New London Architecture

Remove cars, enliven streets!

Monday 09 May 2022

David Taylor

Editor, NLQ and New London Weekly

Cities must continue to push for fewer cars on the road if urban streets are to flourish as attractive places in which people can meet.

That was the chief message to emerge from NYLON: Activating Streets, the latest in a series of live link-ups between key built environment thinkers from New York and London.

Cannon Ivers of LDA Design said that the key thing being witnessed especially in London was of a transformation of places that were dominated by cars to spaces for people. ‘The heavy lifting really happens just by ridding places of cars because what you do is you transform it from basically two different user groups – the vehicle and the people that are forced on the footpaths; getting from A to B it’s very much a space of transit. The minute the car has gone it becomes a space people to dwell…to me it’s aways phenomenal when you see the before and after’.

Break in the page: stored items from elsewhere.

Approximate values from a learned model for known or invented materials (not simulated directly):

Pb15C4Se4N14 (P1), (1-32) surface | ML-r2SCAN | ionization potential 4.30 eV
amorphous SiO2–HfO2 dielectric stack incorporating a layer of Nb–Sm–O with cation fractions of 50% Nb and 50% Sm | ML-r2SCAN (remark: a learned potential made the glass; this method failed a lab check; the HfO2 is largely crystalline) | threshold shift -0.253 V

A fitted model's guesses (not simulated directly):

With ML-HSE06, we obtain for Ti3Te (Pm-3m) an estimated VBM–CBM gap of 0.00 eV.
At the ML-r2SCAN level, Al4Cl3F in P4_2/mmc, No. 131 shows a states at Fermi level of 0.156 per eV per atom. At the ML-r2SCAN level, Au2MgSn3 in P-4m2, No. 115 shows a states at Fermi level of 0.316 per eV per atom. According to ML-r2SCAN+rVV10, Cs3Ga6Ge7Sb4 in F-43m, No. 216 has a states at Fermi level of 0.179 per eV per atom. According to ML-r2SCAN, Bi8La3Pd8 in P4/mmm, No. 123 has a states at Fermi level of 0.493 per eV per atom.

That transformation has certainly been evident with LDA Design’s work at Alfred Place in London where the removal of cars has been ‘dramatic’, replaced by planting, lawns, play areas and generous seating, to unlock the area’s potential.
Ivers was responding to a series of speakers kicked off by KPF’s Annabel Fernandez, who pointed to the importance of London’s streets and the downside that there are some three million licenced vehicles in the city and the average car is parked for at least 95% of the time. ‘If we allow ourselves to see beyond cars, a car parking spot could become a ping pong table, a vegetable rain garden, a coffee barn or little park or simply a wider pavement’, she said. ‘And then people would be using the space for the main purpose of cities – meeting people’.

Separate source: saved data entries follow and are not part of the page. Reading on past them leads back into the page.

# Approximate values from a learned model for possibly hypothetical materials (not first-principles results)

amorphous Ge94B6 oxide by ML-r2SCAN+rVV10 (remark: a learned potential made the glass) -> Young's modulus E 42.2 GPa
a-GaSbS (atomic ratio Ga:Sb:S = 13:50:37) by ML-r2SCAN+rVV10 (remark: a learned potential made the glass) -> Young's modulus E 31.7 GPa
a-BaGeAsTe (atomic ratio Ba:Ge:As:Te = 23:34:9:34) by ML-r2SCAN+rVV10 (remark: a learned potential made the glass) -> Young's modulus E 29.2 GPa
a-Zn<sub>25.7</sub>Ga<sub>14.9</sub>In<sub>4.5</sub>O<sub>54.9</sub> by ML-r2SCAN+rVV10 (remark: a learned potential made the glass) -> Young's modulus E 97 GPa
a-Si<sub>32.56</sub>P<sub>0.66</sub>O<sub>66.78</sub> by ML-r2SCAN+rVV10 (remark: a learned potential made the glass) -> Young's modulus E 67 GPa
a-SiB<sub>0.161</sub>N<sub>0.452</sub> (ρ = 2.603 g/cm³) by ML-r2SCAN+rVV10 (remark: a learned potential made the glass) -> Young's modulus E 160 GPa
a-Nb<sub>23</sub>Hf<sub>6.5</sub>O<sub>70.5</sub> by ML-r2SCAN+rVV10 (remark: a learned potential made the glass) -> Young's modulus E 77 GPa
a-Si–Y–Zr–O–N (31.4 at.% Si, 4.8 at.% Y, 4 at.% Zr, 23.3 at.% O and 36.5 at.% N) by ML-r2SCAN+rVV10 (remark: a learned potential made the glass) -> Young's modulus E 162 GPa
amorphous Zn75Hf18Al7 oxynitride with 37% N by ML-r2SCAN+rVV10 (remark: a learned potential made the glass) -> Young's modulus E 110 GPa
a-AsSbSe (atomic ratio As:Sb:Se = 27:10:63) by ML-r2SCAN+rVV10 (remark: a learned potential made the glass) -> Young's modulus E 15.6 GPa
melt-quenched amorphous ZrO₂-doped TiO₂ (17 mol% ZrO₂) by ML-r2SCAN+rVV10 (remark: a learned potential made the glass) -> Young's modulus E 128 GPa
amorphous In40Si24Sn24Ca12 oxide by ML-r2SCAN+rVV10 (remark: a learned potential made the glass) -> Young's modulus E 95 GPa
a-TiTeSe (atomic ratio Ti:Te:Se = 14:62:24) by ML-r2SCAN+rVV10 (remark: a learned potential made the glass) -> Young's modulus E 21.5 GPa
a-GaAsTe (atomic ratio Ga:As:Te = 11:55:34) by ML-r2SCAN+rVV10 (remark: a learned potential made the glass) -> Young's modulus E 25.3 GPa
a-TiSiC (atomic ratio Ti:Si:C = 20:25:55, ρ = 2.626 g/cm³) by ML-r2SCAN+rVV10 (remark: a learned potential made the glass) -> Young's modulus E 235 GPa
a-GaTaSbSe (atomic ratio Ga:Ta:Sb:Se = 21:11:49:19) by ML-r2SCAN+rVV10 (remark: a learned potential made the glass) -> Young's modulus E 43.6 GPa
a-La<sub>17</sub>Te<sub>10.6</sub>Al<sub>10.2</sub>O<sub>62.1</sub> by ML-r2SCAN+rVV10 (remark: a learned potential made the glass) -> Young's modulus E 67 GPa
a-Zr<sub>18.3</sub>P<sub>7.1</sub>Si<sub>6.8</sub>O<sub>67.8</sub> by ML-r2SCAN+rVV10 (remark: a learned potential made the glass) -> Young's modulus E 89 GPa
a-Al<sub>14.8</sub>Si<sub>14.8</sub>B<sub>7.4</sub>O<sub>63</sub> by ML-r2SCAN+rVV10 (remark: a learned potential made the glass) -> Young's modulus E 73 GPa
a-Ta<sub>20</sub>Ba<sub>15.1</sub>O<sub>65</sub> by ML-r2SCAN+rVV10 (remark: a learned potential made the glass) -> Young's modulus E 56 GPa
a-SiNO (atomic ratio Si:N:O = 54:29:17, ρ = 2.877 g/cm³) by ML-r2SCAN+rVV10 (remark: a learned potential made the glass) -> Young's modulus E 188 GPa
a-In<sub>17.8</sub>Zn<sub>9.3</sub>W<sub>6.7</sub>Sn<sub>3.3</sub>O<sub>62.8</sub> by ML-r2SCAN+rVV10 (remark: a learned potential made the glass) -> Young's modulus E 92 GPa
a-NbAsSe (atomic ratio Nb:As:Se = 66:13:21) by ML-r2SCAN+rVV10 (remark: a learned potential made the glass) -> Young's modulus E 116 GPa
ZrPtIr metallic glass (atomic ratio Zr:Pt:Ir = 43:30:27) by ML-r2SCAN (remark: a learned potential made the glass; the modulus is about 15% above a fully relaxed glass's) -> Young's modulus E 115 GPa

Guillermo Gomez of the Urban Design Forum spoke about its Streets Ahead programme, looking at transforming streets to build connected communities, investing in public realm and moving on from the pedestrianisation of Times Square. The organisation convened 45 urban design forum fellows to look at new ideas for the 6000 miles of city streets under the lenses of culture, climate, commerce, care and continuity. Some of them included dedicated spaces for last mile delivery bikes and micro distribution vehicles and shared connections to local power for micro businesses on the streets. ‘We want to add to the conversation to broaden hearts and minds to regular New Yorkers to just surrender a few parking spots in exchange for a safer and livelier and healthier city’, he said.

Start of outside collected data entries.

# A fitted model's guesses for materials that may not exist (not simulated directly)

| Crystal | Space group | Method | Result |
|---|---|---|---|
| ScCuZnAs2 | P3m1 | ML-DFT-r2SCAN | Debye temperature θD from the average phonon frequency 294 K |
| La4PdRh | P4/mcc | ML-DFT-r2SCAN | mean interband ε″ (800–2500 nm) 50.2 |
| As3Be3BrLi4O12 | P-43n | ML-r2SCAN shifted to the HSE06 gap | V-number 56.5 |
| Ag2CaHg6 | P-3m1 | ML-DFT-PBEsol | N(EF) 0.337 per eV per atom |
| Sb2Sn2Zn | P63/mmc | ML-r2SCAN+rVV10 | volume-specific absorption cross-section σ_abs/V of a small sphere in H₂O (400–700 nm) 8.70 μm²/μm³ |
| Zn2HfO4 | R-3m | ML-r2SCAN+U | Young's modulus (Y) 123 GPa |
| Al4Ca2Ge2Pt | I4/mmm | ML-DFT-r2SCAN | unscreened Drude plasma energy 2.48 eV |
| AgAuP3 | C2/m | ML-r2SCAN shifted to the HSE06 gap | optical absorption edge at 10 μm⁻¹ (direct transitions only) 1.90 eV |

# Approximate values from a learned model for real and hypothetical materials

## Lu6Zr3Nb3C10 (Amm2)
ML-r2SCAN results
rigidity modulus: 120 GPa

## CaTc/a-SiO2 interface
ML-r2SCAN results
remark: a learned potential made the glass
unrelaxed work of separation: 2.4 J/m²

## Ir2MgO6 (#150)
ML-r2SCAN results
predicted band-gap energy: 0.0 eV

## Ag9B3Cs4Sb3 (#212)
ML-r2SCAN results
intraband plasma frequency: 1.3 eV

Other presentations included from Katherine Fleming of South Westminster BID on the dramatic changes underway at New Strand Aldwych, where it has striven to transform the public realm and rid it of traffic as a ‘catalyst’ project to put the area on the map, delivered through a model partnership approach. Cynthia Grant of the New West End Company BID presented her work at Hanover Square and to the surrounding public realm around Bond Street, where she said getting the funding for the projects from myriad stakeholders was definitely aided by accurate visualisations compared to the subsequent reality. ‘Having this approach meant that we got trust, and we got money’, she said.

Finally, May Yu from the Downtown Brooklyn Partnership showed how the area had changed from being a traditional back office and civic centre to a large mixed use neighbourhood and is working to overcome challenges including a lack of green space and make it a ‘people-centric downtown’. It is doing so through measures including a shared street network with pedestrian-priority streets, that focuses on narrowing the roadway and minimising car traffic as much as possible. ‘We're working on the ability to reclaim our streets and prioritize pedestrians over cars by widening sidewalks’, she said.